▸ SELECTED PASSAGE
October Temple Topics

Greetings All, this is you favorite Berwyn newsy, Silence Dogood again. Well October is almost over and I hope everyone has a Spoooooky Costume and ready to Trick and/or Treat.

This has been a busy month at Berwyn, a First Degree and a Second Degree, we are really moving along, as well as the fact that, the Annual Grand Lodge Meeting was this month. As I am sure you all know, the Grand Lodge Meeting is utilized to discuss new Bylaws, the current State of Masonry in Illinois, and this time around to ring in a new Grand Master.

Well, with this brief recap stated, I would like to open up for our Worshipful Master, Alan Schwartz to express an important issue which is important to many of us as a Fraternity and as individuals.

“Unfinished Work”

During the 2009 Grand Lodge meeting, reports from the outgoing and incoming Grand Master strongly suggest a concern with the amount of “unfinished work” in Illinois Lodges. This concern is also expressed in the new Grand Master’s Award of Excellence criterion, which includes a new 2-point primary requirement that a lodge have no unfinished work initiated before June 2009 and the ongoing 1-point primary requirement for maintaining an unfinished work committee to encourage brethren to progress to become Master Masons. Many of us have also heard talk about the importance of pushing candidates on to receive their third degrees, and there are a variety of programs – shortened catechisms, Blue Lightning events, etc., designed to help.

▸ ABOUT THIS TASK
According to the October temple newsletter, what three things was the Annual Grand Lodge Meeting used for this time? List all of them.

▸ INFORMATION PROVIDED

Simulation summary

At the r²SCAN+U level, Co15CrF16O24Te8 (P1, No. 1) shows a shear elastic modulus of 42 GPa and an E-modulus of 107 GPa.
According to r²SCAN, double perovskite Ca2GaNbO6 has a shear elastic modulus of 96 GPa and an E-modulus of 244 GPa.
According to r²SCAN, Ra4TiO6 (R-3c) has a shear elastic modulus of 37 GPa and an E-modulus of 94 GPa.
According to r²SCAN, K2LaO10Sb3 (Pnn2, No. 34) has a shear elastic modulus of 55 GPa and an E-modulus of 140 GPa.
At the r²SCAN level, B2Nb2W (P4/mbm, No. 127) shows a shear elastic modulus of 206 GPa and an E-modulus of 497 GPa.
At the r²SCAN+U level, F6NiSn2 (Pa-3, No. 205) shows a shear elastic modulus of 12 GPa and an E-modulus of 27 GPa.
According to r²SCAN, Cu27Se16 (P2) has a shear elastic modulus of 22 GPa and an E-modulus of 60 GPa.
According to r²SCAN, BaY2F8 (C2/m) has a shear elastic modulus of 38 GPa and an E-modulus of 99 GPa.
At the r²SCAN level, Ca3MgTe4 (I4/mmm, No. 139) shows a shear elastic modulus of 27 GPa and an E-modulus of 66 GPa.
At the r²SCAN level, C3O6Sc8 (P-31m, No. 162) shows a shear elastic modulus of 96 GPa and an E-modulus of 235 GPa.
At the r²SCAN level, KHg4Ga5Se6S6 (P1) shows a shear elastic modulus of 17 GPa and an E-modulus of 43 GPa.
At the r²SCAN level, Au5Sr (P6/mmm, No. 191) shows a shear elastic modulus of 27 GPa and an E-modulus of 75 GPa.
At the r²SCAN level, LiAgZn4Al2O8 (Pc) shows a shear elastic modulus of 40 GPa and an E-modulus of 109 GPa.
According to r²SCAN+rVV10, orthorhombic GeS2 (Fdd2) has a shear elastic modulus of 14 GPa and an E-modulus of 36 GPa. When GeS2 (amorphous) is measured, the shear modulus is 8.9 GPa and the Young's modulus is 20 GPa.
At the r²SCAN level, CoSiY2 (P6_3/mmc, No. 194) shows a shear elastic modulus of 23 GPa and an E-modulus of 61 GPa.
At the r²SCAN level, Cu18Ga8GdIn9O36 (P3m1, No. 156) shows a shear elastic modulus of 47 GPa and an E-modulus of 127 GPa.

Computed values

DD-PBE0 on HSE06 geometries predicts that a zinc-on-gallium antisite adjacent to a zinc-on-gallium antisite in InGaZnO4 (space group P2/m, monoclinic) (Ga and Zn ordered in rows, charge +1, spin 3/2, about Cs symmetry, nucleus: Zn with 4 O at 1.95 to 2.00 Å, part of the defect, 2.52 Å from the atom with the most spin) has a quadrupole coupling eQVzz/h of ⁶⁷Zn of 4.93 MHz and a net spin on the atom (in its Voronoi cell) of 0.010 electrons.

PBEsol on HSE06 geometries gives a carbon dopant on an oxygen site in zincite (ZnO) (charge 0, spin 1, about C1 symmetry, nucleus: Zn with 3 O at 1.96 to 2.01 Å and 1 C at 2.01 Å, 2.01 Å from the atom with the most spin) a quadrupole coupling eQVzz/h of ⁶⁷Zn of 4.73 MHz and a net spin on the atom (in its Voronoi cell) of 0.102 electrons.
Q: What does PBEsol give for Mg$_6$S$_3$SeTe$_2$ (Cm, No. 8)?
A: The mean distance from the Mg site to its 4 nearest neighbours is 2.585 Å.

Task: estimate the HSE06 result for Cd$_3$Mg$_2$Se$_3$TeS (Cm, No. 8).
Answer: mean distance from the Mg site to its 4 nearest neighbours 2.577 Å

Q: What does PBEsol give for Mg$_3$Zn$_2$Te$_5$ (Cm, No. 8)?
A: The mean distance from the Mg site to its 4 nearest neighbours is 2.779 Å.

Task: estimate the PBEsol result for Cd$_2$MgS$_3$ (Cc, No. 9).
Answer: mean distance from the Mg site to its 4 nearest neighbours 2.444 Å

Task: estimate the r2SCAN result for Sr3CaMg4O8 (Pm).
Answer: mean distance from the Mg site to its 4 nearest neighbours 2.060 Å

Q: What does HSE06 give for MgCdHg$_4$Se$_2$Te$_4$ (C2, No. 5)?
A: The mean distance from the Mg site to its 4 nearest neighbours is 2.831 Å.

Task: estimate the r2SCAN result for Mg$_5$ZnS$_2$Te$_4$ (Cm, No. 8).
Answer: mean distance from the Mg site to its 4 nearest neighbours 2.678 Å

Task: estimate the r2SCAN result for MgSnAs$_2$ (Cm, No. 8).
Answer: mean distance from the Mg site to its 4 nearest neighbours 2.587 Å

Task: estimate the r2SCAN result for Ag$_2$MgSnSe$_2$Te$_2$ (C2, No. 5).
Answer: mean distance from the Mg site to its 4 nearest neighbours 2.714 Å

Q: What does PBEsol give for BeMg$_2$Te$_2$Se (Cm, No. 8)?
A: The mean distance from the Mg site to its 4 nearest neighbours is 2.672 Å.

First-principles data

formula & method & common logarithm of the gate leakage current per unit area [A/cm²] \\
\hline
NbC electrode on 2.2-nm-thick HfO$_2$ and 0.4-nm-thick SiO$_2$ with 1 aluminum atom(s) in the capping plane, 3 oxygen-plane and 4 contact-plane sites unoccupied, and 2 nitrogen atom(s) in the second plane & Tsu-Esaki tunnelling with the PBEsol/HSE06 barrier and PBEsol band mass & -5.53 \\
TiC on 2.9 nm HfO2 and 0.4 nm SiO2, oxygen plane with 3 N, contact plane with 4 Ga, second plane with 3 B & Tsu-Esaki tunnelling with the PBEsol/HSE06 barrier and PBEsol band mass & -7.79 \\
HfN/HfO$_2$/SiO$_2$ (t_HfO$_2$ = 2.2 nm, t_SiO$_2$ = 0.5 nm, O plane with 2 C + 1 N, 2nd plane with 3 C + 1 vac.) & Tsu-Esaki tunnelling with the PBEsol/HSE06 barrier and PBEsol band mass & -2.64 \\
MoC/HfO$_2$ (2.9 nm)/SiO$_2$ (0.4 nm) with 1 Al in the cap plane and 2 Ir in the contact plane & Tsu-Esaki tunnelling with the PBEsol/HSE06 barrier and PBEsol band mass & -6.68 \\
TiN on 2.1 nm HfO2 and 0.5 nm SiO2, cap plane with 1 Ta, oxygen plane with 3 N, contact plane with 4 Hf & Tsu-Esaki tunnelling with the PBEsol/HSE06 barrier and PBEsol band mass & -3.59 \\
ZrN/HfO$_2$ (1.8 nm)/SiO$_2$ (0.5 nm) stack with 1 Y in the cap plane, 3 vacancies in the oxygen plane and 4 vacancies in the contact plane & Tsu-Esaki tunnelling with the PBEsol/HSE06 barrier and PBEsol band mass & -2.47 \\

compound  symmetry  system  functional  directionally averaged electron mobility at room temperature [cm²/(V s)]  average in-plane electron mobility at room temperature (strain plane) [cm²/(V s)]  electron drift mobility at room temperature, perpendicular to the strain plane [cm²/(V s)]  p-type carrier mobility at room temperature (orientational average) [cm²/(V s)]  μh (strain-plane average, 300 K) [cm²/(V s)]  μp normal to the strained plane at room temperature [cm²/(V s)]
Sc2InAlN4  Pm  +1% biaxial strain in the (010) plane  PBEsol on HSE06 bands+SOC  426.0  373.8  530.4  10.67  14.84  2.346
{"compound": "MnSc2HfSe6", "space_group": "I41/amd", "method": "r2SCAN+rVV10", "volume [Å^3/atom]": 25.0}
{"compound": "Cu3SF", "space_group": "P1", "method": "r2SCAN+rVV10", "volume [Å^3/atom]": 13.4}
{"compound": "RuNb2O5", "space_group": "P-1", "method": "r²SCAN", "volume [Å^3/atom]": 12.4}
{"compound": "Ti3ON3", "space_group": "I-43m", "method": "r²SCAN", "volume [Å^3/atom]": 10.7}
{"compound": "NbVS3", "space_group": "P-3", "method": "r2SCAN+rVV10", "volume [Å^3/atom]": 17.5}
{"compound": "BaYCu2O5", "space_group": "P4/mmm", "method": "r²SCAN", "volume [Å^3/atom]": 12.4}
{"compound": "Ba2CuSe3", "space_group": "P4/mmm", "method": "r²SCAN", "volume [Å^3/atom]": 29.8}
{"compound": "GeSiS", "space_group": "C222", "method": "r2SCAN+rVV10", "volume [Å^3/atom]": 22.7}
{"compound": "CaMgGe2", "space_group": "P21/m", "method": "r²SCAN", "volume [Å^3/atom]": 23.0}
{"compound": "Ni2B (dinickel boride)", "space_group": "Cmce", "method": "r²SCAN", "volume [Å^3/atom]": 9.0, "experiment": "Ni2B (I4/mcm): volume 8.82 Å³/atom (diffraction)"}
{"compound": "BaCl2", "space_group": "R-3m", "method": "r2SCAN+rVV10", "volume [Å^3/atom]": 41.4, "experiment": "BaCl2 (Fm-3m): volume 32.95 Å³/atom (diffraction)"}
{"compound": "PdGa2O5", "space_group": "Pnnm", "method": "r²SCAN", "volume [Å^3/atom]": 12.8}
{"compound": "Ca2Mg3ZnP4", "space_group": "P-3m1", "method": "LAK", "volume [Å^3/atom]": 21.0}
{"compound": "LiInSnP2S", "space_group": "Pca21", "method": "r²SCAN", "volume [Å^3/atom]": 24.2}
{"compound": "BaPbSn", "space_group": "P63mc", "method": "r2SCAN+rVV10", "volume [Å^3/atom]": 37.6}
{"compound": "Li8FeCo7Ge8", "space_group": "P-4m2", "method": "r²SCAN", "volume [Å^3/atom]": 14.6}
Calculated properties

Task: estimate the r2SCAN result for HfMo5Ge2 (P-4m2).
Answer: density of states within about 0.2 eV of the Fermi level 0.454 states/eV per atom

Task: estimate the r2SCAN result for ordered TiAsTe₀.₂₅Se₀.₇₅ (C2).
Answer: density of states within about 0.4 eV of the Fermi level 0.219 states/eV per atom, highest zone-centre vibration of the computed cell 307.3 cm⁻¹ and energy of mixing from TiAsTe and TiAsSe in the Immm structure 14.35 meV/atom

Task: estimate the r2SCAN result for Ge3Si (Pmma) (-1.5% biaxial strain in the (010) plane).
Answer: energy relative to the unstrained cell 5.871 meV/atom and mean in-plane stress, positive in tension -2.898 GPa

Q: What does PET-OMat-S (machine-learned potential) give for ordered Sn₀.₅Si₀.₅O₂ (Pmn2₁)?
A: The volume is 10.2 Å³ per atom.

Task: estimate the AM05 result for rock-salt ZrN (Fm-3m) (-2.4% biaxial strain in the (111) plane).
Answer: density of states within about 0.2 eV of the Fermi level 0.310 states/eV per atom, mean Fermi velocity 10.23 10⁵ m/s and mean in-plane stress, positive in tension -11.32 GPa

Q: What does r²SCAN-L give for ordered ZnS₀.₅Se₀.₅ (I4̄2d) (-1% biaxial strain parallel to (110))?
A: The volume is 21.0 Å³ per atom.

Task: estimate the r²SCAN+D3(BJ)-ATM result for B3 BeS ((110) in-plane biaxial strain of +2%, no out-of-plane cell relaxation).
Answer: energy relative to the unstrained cell 8.634 meV/atom and mean in-plane stress, positive in tension 4.656 GPa

Q: What does r²SCAN+D3(BJ) give for α-O (C2/m) (at a pressure of 3 GPa) (remark: without LO-TO splitting)?
A: The highest zone-center phonon is 1625 cm⁻¹.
DFT results

TiOsIrAl (space group No. 216) | rSCAN | calculated band gap: 0.33 eV
RhIn2 (space group No. 123) | SevenNet-0 (machine-learned potential) (remark: without LO-TO splitting) | highest zone-center phonon: 180 cm-1
ferric antimonate (space group No. 65) | r2SCAN+rVV10 | largest spin moment on one atom: 4.101 μB
Ga2AlN3 (space group No. 119), -1.6% uniaxial strain along [110] | LAK | energy relative to the unstrained cell: 2.061 meV/atom | uniaxial stress, positive in tension: -3.037 GPa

DFT results

Compound  Symmetry  Theory  ΔEf [eV per atom]
SbB3N4  P-4m2  PET-OMat-S (machine-learned potential)  -0.40
CsGeFBr2  P21/m  vdW-DF2  -1.87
Calculated properties

SiHCH3(ads) → CH3(ads) + SiH(ads) on mixed-terminated (Co/Si) CoSi(100) was studied in rev-vdW-DF2, where its transition-state C–Si bond length for the bond being broken equals 2.49 Å, its ν‡ (magnitude of the imaginary frequency, fixed slab) equals 92 1/cm, its total net Bader charge of the adsorbed species in the TS geometry equals 0.13 e and its ZPE correction to E_a,fwd equals -0.01 eV.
Calculated properties

Calculations on P on the O site (P_O) (site 3 of 5) in coesite (SiO₂) in No. 15 (1 in 16) with DFT (PBE) yield a calculated width of the largest electronic gap close to EF of 1.996 eV and a calculated energy separation between the highest filled and lowest empty states of 1.110 eV. Measurements on undoped SiO2 (phase not stated) find a band gap of 9.0 eV (300 K).
With DFT (PBE), we obtain for orthorhombic Ba₄SnPbO₈ in No. 65 a static dielectric constant κ of 28.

Computed values

LaCu4In [Cmmm] by r2SCAN meta-GGA => electron-phonon coupling constant λ 0.408, electrons' mean free path at 300 K 6.116 nm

Calculated properties

DFT (r2SCAN) run on SnVO4 (space group C2/m) finished: ΔEf = -1.74 eV atom⁻¹
DFT (r2SCAN) run on Ti4AlBN2 (space group P6_3/mmc) finished: ΔEf = -1.26 eV atom⁻¹
DFT (r2SCAN) run on Sr2GeS4 (space group P2_1/m) finished: ΔEf = -1.64 eV atom⁻¹
DFT (PBEsol) run on Sr2SnBi2 (space group Immm) finished: ΔEf = -0.69 eV atom⁻¹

Computed values

We ran DFT (PBEsol) on RbIBr6 in P-1 and found that its volume is 37 A^3/atom.
When Ag2HgSnS2Se2 in Amm2 is calculated with PET-OMat-S (machine-learned potential), the volume is 27 A^3/atom.
We ran vdW-DF2 on Sb2SSeTe in C2/m (biaxially strained by -2% in the (100) plane) and found that its volume is 32 A^3/atom.
Experiment gives C2H10N2O5 (P21212) at ambient pressure a volume of 8.30 Å³/atom (diffraction). When oxammite (C2H10N2O5) (pressurized to 2 GPa) is calculated with r2SCAN+D3(BJ), the volume is 7 A^3/atom.
When BaOsF6 in R-3 is calculated with SevenNet-l3i5 (machine-learned potential), the volume is 15 A^3/atom.
When potassium ferrate(VI) (K2FeO4) in Cmcm is calculated with PET-OMat-S (machine-learned potential), the volume is 19 A^3/atom.
When HfIrAu in Cmcm is calculated with r2SCAN+rVV10, the volume is 17 A^3/atom.
We ran DFT (r2SCAN) on BaSrZnBi2 in Cmc2_1 and found that its volume is 36 A^3/atom.
When Cr7Sn in Pm-3 is calculated with r2SCAN+rVV10, the volume is 13 A^3/atom.
We ran PET-OMat-S (machine-learned potential) on ordered MgMnS1.5Se0.5 in R-3m (remark: not the ground state) and found that its volume is 18 A^3/atom.
When Sc2Ti2O7 in Fd-3m is calculated with MACE-MPA-0 (machine-learned potential), the volume is 11 A^3/atom.
When Mg4Te2I3Br in Cm is calculated with PBEsol+D3, the volume is 29 A^3/atom.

▸ ANSWER AREA
- Discussing new Bylaws
- Discussing the current State of Masonry in Illinois
- Ringing in a new Grand Master